Los Poblanos

Mixiotes: Chicken, potatoes and cactus steamed in a bag with adobo and herbs. (Elizabeth Keyser photo / September 18, 2013)

Chef Ramon is making mole poblano. It's after lunchtime at Los Poblanos and Ramon is sautéing batches of whole almonds, julienned onions, whole cloves of garlic, and spices. To his right is a bowl filled with the first batch of the toasted, glistening mélange. He breaks two deep fried tortillas into the bowl. Next, he'll toast three kinds of chiles, pasilla, ancho and mulato, and blend them into a paste. He will create a thick, dark red sauce redolent of smoky chiles, sweet raisins, with hints of clove, coriander, cumin, cinnamon and chocolate.

Mole poblano is one of the most famous dishes of Puebla, considered the gastronomic center of Mexico. People from Puebla are called "Poblanos." Los Poblanos, which opened about six months ago in a dingy strip mall in Norwalk, specializes in the food of this region, and from the first moment I discovered this little place, I've been a devoted fan of this former luncheonette. Juan Bautista is the chef-owner. He told me they're making "the real Mexican cooking" and they "take the time to make it very good." He and Ramon have worked in many of Fairfield County's well-known restaurants, and the food at Los Poblanos is served with touches one associates with higher-end restaurants. The plates are heated. Finely minced herbs decorate the rim.

Of course Los Poblanos makes all the Mexican standards, flautas, fajitas, quesadillas, tostadas, enchiladas, burritos, huraches, and nachos. But you'll find dishes here you don't find in most Mexican restaurants. While you're perusing the menu, house-fried tortilla chips and bowls of two outstanding salsas are brought to the table. The smooth green salsa is made with avocado. The orange salsa has a habanero kick. I couldn't pick a favorite.

Red chile pozole, hominy soup in homemade chicken broth infused with chile, has layers of flavor. It's chock full of meat (chicken or pork) and hominy. The pale hominy, dried corn resuscitated and hulled by soaking in an alkaline solution, are soft and plump. Mushroom soup is served bubbling in a hot clay bowl. The red-chili-chicken broth is thick with sautéed mushrooms, meaty green poblano peppers and cubes of potato.

The colorful chalk board lists the daily specials. I ask Juan or Ramon, "What's good today?" The answer might be the chiles rellenos, filled with soft queso fresco, lightly battered, fried and draped in a slightly spicy tomato sauce. If tamarind ribs are on the menu, try them. Glossy, sweet, sour, spicy and fruity sauce covers tender pork ribs. Portions are big, and often served with fluffy Mexican rice, tender, homemade beans, and warm tortillas.

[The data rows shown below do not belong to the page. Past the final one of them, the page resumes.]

DFT results

Crystal	Space group	Method	Formation energy [eV/atom]
RuRhAu2	I-4m2	PBEsol	0.32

Task: estimate the PET-MAD-S 1.6 (machine-learned potential) result for neutral krypton in an interstitial position (Kr_i) in tetragonal Au3Ag12In [P4/mmm] (32-atom cell, μi = μi(pure element)).
Answer: defect formation energy 7.01 eV

Q: What does r²SCAN+rVV10 give for tetragonal CoInSn [P4/mbm]?
A: The volume is 18.2 Å³/atom.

Tacos al pastor are excellent — warm corn tortillas heaped with tender pieces of pork shoulder, habanero-orange in color, and sweet and juicy with pineapple. Minced raw onions and cilantro add bite and freshness.

On the specials board one day was mixiotes. The service is dramatic. The chicken, covered in adobo, and steamed in a plastic bag with herbs, including plantain leaves and hoja santa (holy leaf), cactus and potatoes. At the table, the bag is untied, and the contents poured onto the plate. The cinnamon scented chicken is eaten between pieces of warm tortilla, topped with the avocado salsa.

This dish needs to come with a warning for the American diner. It's not easy to eat. On the day I tried it, the chicken pieces, on the bone, required some work with the knife and fork. And, I did extract a few errand fragments of chicken bone from my mouth. So, if you try the mixiotes, eat carefully. Don't wolf it down.

Juan told me that mixiotes is a very old recipe, and the meat was traditionally wrapped in agave leaves stripped of their outer green skin to reveal a white interior, which Juan says "is like plastic." Sometimes avocado leaves are used. The wrapped meat (originally, goat) and spices are cooked in a pit barbecue. It's often served at weddings.

The only other warning is Los Poblanos doesn't have many seats, just three booths and a couple tables for two. Word's out on how good this place is, so if you don't want to wait in line, try it on an off-hour. There's extra parking in the back. And they do catering and delivery.

Los Poblanos opens at 7 a.m. (except Sundays, when they open at 9 a.m.) and serves breakfast, lunch and dinner. Chilaquiles is a beloved breakfast dish of strips of fried tortillas, topped with beans, salsa and cheese. You can add eggs or chorizo. Anyone who loves eating salsa, chiles and avocados with their eggs might find it difficult to choose from the nine hearty egg dishes. (They serve American bacon-egg-cheese sandwiches too.)

Los Poblanos is BYOB, but Juan's working on getting a liquor license. He expects to have it in about a month. It will be wine and beer only. Tequila and mixed drinks is not a direction he wants to go in. "I am interested in the food," he says.